- use the transition to fully implement the United Nations Declaration on the Rights of Indigenous Peoples;
- expand sectors that are already low-carbon like caregiving, teaching, social work, the arts and public-interest media;
- provide status and protection for all workers and “rebalance the scales of climate justice” by welcoming migrants and refugees;
- massively invest in public infrastructure, transit and rail projects;
- endorse “energy democracy,” community control of new clean energy systems;.
- reject austerity politics and force polluters and to pay for the energy transition.

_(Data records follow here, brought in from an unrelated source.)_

gas-phase EI fragmentation pathway Si(CF<sub>3</sub>)Cl<sub>3</sub> + e⁻ → [SiCl<sub>3</sub>]⁺ + CF<sub>3</sub> + 2e⁻
functional: ωB97M-V//ωB97X-D3(BJ)
remark: not checked against measurements
thermochemical onset at 0 K: 11.47 eV

gas-phase DEA reaction TeHCl + e⁻ → TeH⁻ + Cl
functional: r2SCAN-D4//ωB97X-D3(BJ)
remark: not checked against measurements
thermochemical onset at 0 K: 0.50 eV

gas-phase electron-impact dissociative ionization e + GaH(PH<sub>3</sub>) → Ga(PH<sub>3</sub>)⁺ + H + 2e
functional: r2SCAN-D4//ωB97X-D3(BJ)
remark: not checked against measurements
thermochemical onset at 0 K: 8.26 eV

the gas-phase dissociative ionization e⁻ + ZnMe(Me-amd) → Zn(Me-amd) + CH3⁺ + 2 e⁻, Me-amd: N,N'-dimethylacetamidinato
functional: r2SCAN-D4//ωB97X-D3(BJ)
remark: not checked against measurements
thermochemical onset at 0 K: 13.07 eV

electron-induced loss of a singly charged oxygen cation from gas-phase YOF leaving neutral YF and 2 free electrons
functional: PBE0-D3(BJ)//ωB97X-D3(BJ)
remark: not checked against measurements
thermochemical onset at 0 K: 20.06 eV

gas-phase dissociative ionization e⁻ + SiMe(NH2) → SiMe + NH2⁺ + 2 e⁻
functional: B2GP-PLYP-D3(BJ)//ωB97X-D3(BJ)
remark: not checked against measurements
thermochemical onset at 0 K: 15.55 eV

gas-phase electron-impact dissociative ionization e + CFClI<sub>2</sub> → CClI<sub>2</sub>⁺ + F + 2e
functional: PBE0-D3(BJ)//ωB97X-D3(BJ)
thermochemical onset at 0 K: 11.81 eV

the gas-phase dissociative electron attachment e⁻ + Ru(NMe2)3 → Ru(NMe2)2⁻ + NMe2
functional: B2GP-PLYP-D3(BJ)//ωB97X-D3(BJ)
remark: not checked against measurements; a ground state's spin is unsure
thermochemical onset at 0 K: 2.33 eV

gas-phase electron-impact dissociative ionization e + SnH<sub>2</sub>I<sub>2</sub> → SnH<sub>2</sub>I⁺ + I + 2e
functional: ωB97M-V//ωB97X-D3(BJ)
remark: not checked against measurements
thermochemical onset at 0 K: 10.12 eV

gas-phase dissociative ionization e⁻ + HNEtMe → NHEt⁺ (rearranged) + CH3 + 2 e⁻, parent molecule: ethylmethylamine
functional: ωB97M-V//ωB97X-D3(BJ)
thermochemical onset at 0 K: 8.71 eV

gas-phase ion-pair formation e⁻ + Ga(C5Me5)Me → GaMe⁺ + C5Me5⁻ + e⁻
functional: ωB97M-V//ωB97X-D3(BJ)
remark: not checked against measurements
thermochemical onset at 0 K: 7.57 eV

gas-phase dissociative ionization e⁻ + TeMe(SMe) → TeMe + SMe⁺ + 2 e⁻
functional: ωB97M-V//ωB97X-D3(BJ)
remark: not checked against measurements
thermochemical onset at 0 K: 11.28 eV

gas-phase ion-pair formation e⁻ + SiH3(OSiMe3) → SiH2(OSiMe3)⁺ + H⁻ + e⁻
functional: CCSD(T)//ωB97X-D3(BJ)
remark: not checked against measurements
thermochemical onset at 0 K: 9.91 eV

gas-phase ion-pair formation e⁻ + SiMe3Et → SiMe3⁺ + C2H5⁻ + e⁻
functional: B2GP-PLYP-D3(BJ)//ωB97X-D3(BJ)
remark: not checked against measurements
thermochemical onset at 0 K: 10.18 eV

gas-phase ion-pair formation e⁻ + Al(MeCp)Me → AlMe⁺ + MeCp⁻ + e⁻
functional: r2SCAN-D4//ωB97X-D3(BJ)
remark: not checked against measurements
thermochemical onset at 0 K: 8.19 eV

gas-phase dissociative ionization e⁻ + n-C3F7OCH3 → n-C3F7⁺ + OCH3 + 2 e⁻, parent molecule: heptafluoropropyl methyl ether
functional: PBE0-D3(BJ)//ωB97X-D3(BJ)
thermochemical onset at 0 K: 13.17 eV

gas-phase dissociative electron attachment e⁻ + GaMe2(CH2Ph) → GaMe2 + CH2Ph⁻
functional: B2GP-PLYP-D3(BJ)//ωB97X-D3(BJ)
remark: not checked against measurements
thermochemical onset at 0 K: 1.93 eV

gas-phase dissociative ionization e⁻ + Mo(O)Et → MoO⁺ + C2H5 + 2 e⁻
functional: r2SCAN-D4//ωB97X-D3(BJ)
remark: not checked against measurements; a ground state's spin is unsure
thermochemical onset at 0 K: 10.24 eV

the gas-phase dissociative electron attachment e⁻ + Mo(NtBu)Cl → MoCl + NtBu⁻
functional: PBE0-D3(BJ)//ωB97X-D3(BJ)
remark: not checked against measurements
thermochemical onset at 0 K: 4.28 eV

gas-phase dissociative electron attachment e⁻ + Al(NEtMe2) → Al⁻ + NEtMe2
functional: PBE0-D3(BJ)//ωB97X-D3(BJ)
remark: not checked against measurements
thermochemical onset at 0 K: 0.24 eV

gas-phase dissociative electron attachment e⁻ + Si(OH)(OtBu)3 → Si(OtBu)3 + OH⁻
functional: ωB97M-V//ωB97X-D3(BJ)
remark: not checked against measurements
thermochemical onset at 0 K: 4.29 eV

the gas-phase dissociative ionization e⁻ + Nb(O)Me3 → NbMe3 + O⁺ + 2 e⁻
functional: B2GP-PLYP-D3(BJ)//ωB97X-D3(BJ)
remark: not checked against measurements
thermochemical onset at 0 K: 21.94 eV

the gas-phase dissociative ionization e⁻ + (CF3)2CHOH → CF3CH(CF2)OH⁺ + F + 2 e⁻, parent molecule: hexafluoroisopropanol
functional: CCSD(T)//ωB97X-D3(BJ)
thermochemical onset at 0 K: 13.72 eV

gas-phase dissociative ionization e⁻ + SiF3(OiPr) → SiF3 + OiPr⁺ (rearranged) + 2 e⁻
functional: r2SCAN-D4//ωB97X-D3(BJ)
remark: not checked against measurements
thermochemical onset at 0 K: 10.83 eV

gas-phase dissociative ionization e⁻ + SiMe2(SH) → SiMe(SH)⁺ + CH3 + 2 e⁻
functional: B2GP-PLYP-D3(BJ)//ωB97X-D3(BJ)
remark: not checked against measurements
thermochemical onset at 0 K: 10.33 eV

the gas-phase dissociative electron attachment e⁻ + TiCl3(NEt2) → TiCl2(NEt2) + Cl⁻
functional: B2GP-PLYP-D3(BJ)//ωB97X-D3(BJ)
remark: not checked against measurements
thermochemical onset at 0 K: 0.88 eV

gas-phase DEA reaction MoSF<sub>3</sub> + e⁻ → MoSF<sub>2</sub> + F⁻
functional: r2SCAN-D4//ωB97X-D3(BJ)
remark: not checked against measurements
thermochemical onset at 0 K: 1.55 eV

gas-phase ion-pair formation e⁻ + AsMe → As⁻ + CH3⁺ + e⁻
functional: ωB97M-V//ωB97X-D3(BJ)
remark: not checked against measurements
thermochemical onset at 0 K: 11.34 eV

the gas-phase dissociative ionization e⁻ + GaMe2Cl → GaMe2 + Cl⁺ + 2 e⁻
functional: PBE0-D3(BJ)//ωB97X-D3(BJ)
remark: not checked against measurements
thermochemical onset at 0 K: 17.64 eV

gas-phase dissociative ionization e⁻ + RuCpMe → RuCp⁺ + CH3 + 2 e⁻
functional: CCSD(T)//ωB97X-D3(BJ)
remark: not checked against measurements; some of this molecule's thresholds have a large triples correction
thermochemical onset at 0 K: 8.72 eV

gas-phase DEA reaction SiCl<sub>2</sub>(NH<sub>2</sub>)<sub>2</sub> + e⁻ → SiCl(NH<sub>2</sub>)<sub>2</sub> + Cl⁻
functional: r2SCAN-D4//ωB97X-D3(BJ)
remark: not checked against measurements
thermochemical onset at 0 K: 1.24 eV

gas-phase electron-impact dissociative ionization CF<sub>3</sub>CO + e⁻ → CO⁺ + CF<sub>3</sub> + 2e⁻, parent molecule: trifluoroacetyl radical
functional: CCSD(T)//ωB97X-D3(BJ)
remark: not checked against measurements
thermochemical onset at 0 K: 14.20 eV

The document made front-page news across Canada when it launched the leadup to the 2015 federal election, and set off a powerful backlash from right-wing politicians and commentators, including Conservative Prime Minister Brian Mulroney, Rex Murphy, Conrad Black and more. Conservative papers published an average of an article a week attacking the manifesto over the following year.
Nonetheless, momentum continued to build around The Leap Manifesto, inspiring dozens of local groups and vigorous public debates about the speed and ambition of Canada’s energy transition. A grassroots movement within Canada’s New Democratic Party successfully pushed for the party to debate its key principles at the 2016 convention, leading Macleans Magazine to call the manifesto “the closest thing we’ve seen in Canada to the Bernie Sanders movement.”
A public event at the 2015 Paris Climate Convention attracted over 500 attendees and led to international projects inspired by the document; CNN International covered the event and called the manifesto “a blueprint that could be used around the world.”
In early 2016, members of the core organizing team behind The Leap Manifesto founded The Leap as an independent organization to advocate for ambitious and intersectional climate solutions and projects that brought them to life. Naomi Klein has also written extensively about The Leap Manifesto and the meeting that inspired it, in her books No is Not Enough and On Fire: the Burning Case for a Green New Deal.